[What the task asks] According to the WinMLRunner page, in which two file formats can models be evaluated?

[Text provided]
--- START ---

WinMLRunner
WinMLRunner is a tool to test if a model runs successfully when evaluated with the Windows ML APIs. You can also capture evaluation time and memory usage on the GPU and/or CPU. Models in .onnx or .pb format can be evaluated where the input and output variables are tensors or images. There are 2 ways you can use WinMLRunner:
- Download the command-line python tool.
- Use within the WinML Dashboard. For more information see the WinML Dashboard documentation
Run a Model
First, open the downloaded Python tool. Navigate to the folder containing WinMLRunner.exe, and run the executable as shown below. Make sure to replace the installation location with what matches yours:
.\WinMLRunner.exe -model SqueezeNet.onnx
You can also run a folder of models, with a command such as the following.
WinMLRunner.exe -folder c:\data -perf -iterations 3 -CPU`\
Running a good model
Below is an example of running a model successfully. Notice how first the model loads and outputs model metadata. Then the model runs on the CPU and GPU separately, outputting the binding success, evaluation success, and model output.
Running a bad model
Below is an example of running a model with incorrect parameters. Notice the FAILED output when evaluating on GPU.

--- END ---

[Data shown]
--- START ---

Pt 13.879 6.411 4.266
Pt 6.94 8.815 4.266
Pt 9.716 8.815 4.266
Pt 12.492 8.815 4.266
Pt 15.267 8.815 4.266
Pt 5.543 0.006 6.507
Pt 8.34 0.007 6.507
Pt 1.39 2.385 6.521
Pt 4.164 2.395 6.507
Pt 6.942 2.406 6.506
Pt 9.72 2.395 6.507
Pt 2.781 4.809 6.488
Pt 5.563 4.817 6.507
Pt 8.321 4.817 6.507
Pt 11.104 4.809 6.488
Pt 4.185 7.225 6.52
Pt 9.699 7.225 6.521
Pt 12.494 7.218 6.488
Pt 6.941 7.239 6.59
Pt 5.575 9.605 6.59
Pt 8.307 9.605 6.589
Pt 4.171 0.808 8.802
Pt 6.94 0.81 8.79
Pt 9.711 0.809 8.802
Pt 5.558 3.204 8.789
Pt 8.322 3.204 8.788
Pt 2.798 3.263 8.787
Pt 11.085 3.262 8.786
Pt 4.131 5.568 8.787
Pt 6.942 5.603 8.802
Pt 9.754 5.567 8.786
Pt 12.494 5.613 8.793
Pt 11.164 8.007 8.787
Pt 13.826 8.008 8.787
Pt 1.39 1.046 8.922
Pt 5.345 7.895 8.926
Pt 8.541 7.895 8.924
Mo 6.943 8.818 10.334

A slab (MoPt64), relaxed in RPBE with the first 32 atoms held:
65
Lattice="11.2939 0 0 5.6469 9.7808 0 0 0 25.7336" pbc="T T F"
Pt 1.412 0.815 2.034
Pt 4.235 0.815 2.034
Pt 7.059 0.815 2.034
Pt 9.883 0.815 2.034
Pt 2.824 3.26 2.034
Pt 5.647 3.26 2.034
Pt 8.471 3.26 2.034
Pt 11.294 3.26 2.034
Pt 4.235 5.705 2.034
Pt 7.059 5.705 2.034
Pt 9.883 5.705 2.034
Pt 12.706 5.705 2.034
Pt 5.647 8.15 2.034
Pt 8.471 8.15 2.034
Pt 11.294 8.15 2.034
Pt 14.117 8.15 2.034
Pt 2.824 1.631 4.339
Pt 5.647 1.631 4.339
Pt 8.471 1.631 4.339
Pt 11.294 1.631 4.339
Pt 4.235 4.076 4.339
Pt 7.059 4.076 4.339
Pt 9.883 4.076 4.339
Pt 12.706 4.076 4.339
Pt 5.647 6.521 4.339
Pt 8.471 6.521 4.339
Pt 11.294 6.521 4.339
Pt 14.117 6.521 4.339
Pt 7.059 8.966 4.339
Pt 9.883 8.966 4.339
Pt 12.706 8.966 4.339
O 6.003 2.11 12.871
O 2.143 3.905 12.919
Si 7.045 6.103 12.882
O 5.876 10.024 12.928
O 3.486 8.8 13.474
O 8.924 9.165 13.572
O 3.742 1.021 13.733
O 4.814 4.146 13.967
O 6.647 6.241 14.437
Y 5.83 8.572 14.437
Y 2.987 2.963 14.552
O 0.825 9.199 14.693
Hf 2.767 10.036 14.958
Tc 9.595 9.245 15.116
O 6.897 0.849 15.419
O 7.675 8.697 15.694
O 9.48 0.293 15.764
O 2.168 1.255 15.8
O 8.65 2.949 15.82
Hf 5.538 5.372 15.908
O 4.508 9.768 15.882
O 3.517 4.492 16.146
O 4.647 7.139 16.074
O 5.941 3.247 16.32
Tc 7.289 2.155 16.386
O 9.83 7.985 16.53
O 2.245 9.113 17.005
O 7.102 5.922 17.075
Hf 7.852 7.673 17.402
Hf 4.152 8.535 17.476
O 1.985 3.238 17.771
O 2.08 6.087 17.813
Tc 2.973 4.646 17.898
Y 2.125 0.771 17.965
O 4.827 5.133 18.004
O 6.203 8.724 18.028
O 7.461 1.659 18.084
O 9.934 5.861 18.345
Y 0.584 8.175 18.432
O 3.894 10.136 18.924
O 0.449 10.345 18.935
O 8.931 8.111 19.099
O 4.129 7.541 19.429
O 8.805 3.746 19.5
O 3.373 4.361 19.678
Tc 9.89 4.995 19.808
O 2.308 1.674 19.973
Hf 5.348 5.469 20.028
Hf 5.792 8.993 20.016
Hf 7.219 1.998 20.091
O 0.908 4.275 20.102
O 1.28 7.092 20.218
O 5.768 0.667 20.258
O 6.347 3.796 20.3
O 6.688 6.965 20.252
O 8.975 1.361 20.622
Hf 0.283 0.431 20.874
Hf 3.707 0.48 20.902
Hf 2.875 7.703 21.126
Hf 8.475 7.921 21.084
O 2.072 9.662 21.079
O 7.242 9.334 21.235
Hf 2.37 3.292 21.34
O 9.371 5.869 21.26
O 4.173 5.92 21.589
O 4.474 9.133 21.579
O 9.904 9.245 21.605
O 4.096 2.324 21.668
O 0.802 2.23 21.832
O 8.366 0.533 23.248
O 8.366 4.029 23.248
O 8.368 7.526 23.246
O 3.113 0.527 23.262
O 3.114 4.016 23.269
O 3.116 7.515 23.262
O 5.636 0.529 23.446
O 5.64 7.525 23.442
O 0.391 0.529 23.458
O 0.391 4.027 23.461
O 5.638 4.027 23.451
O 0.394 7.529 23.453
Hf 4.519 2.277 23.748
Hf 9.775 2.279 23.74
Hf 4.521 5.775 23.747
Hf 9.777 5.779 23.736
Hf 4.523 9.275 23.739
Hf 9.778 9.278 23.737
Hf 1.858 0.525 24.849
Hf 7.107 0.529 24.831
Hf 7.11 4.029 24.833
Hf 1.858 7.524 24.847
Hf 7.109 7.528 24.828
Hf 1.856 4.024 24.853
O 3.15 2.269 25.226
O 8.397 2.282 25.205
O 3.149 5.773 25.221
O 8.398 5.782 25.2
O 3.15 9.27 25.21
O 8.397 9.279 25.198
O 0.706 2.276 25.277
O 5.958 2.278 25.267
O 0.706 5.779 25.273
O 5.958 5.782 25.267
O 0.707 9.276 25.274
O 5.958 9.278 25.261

--- END ---

[Result] .onnx or .pb format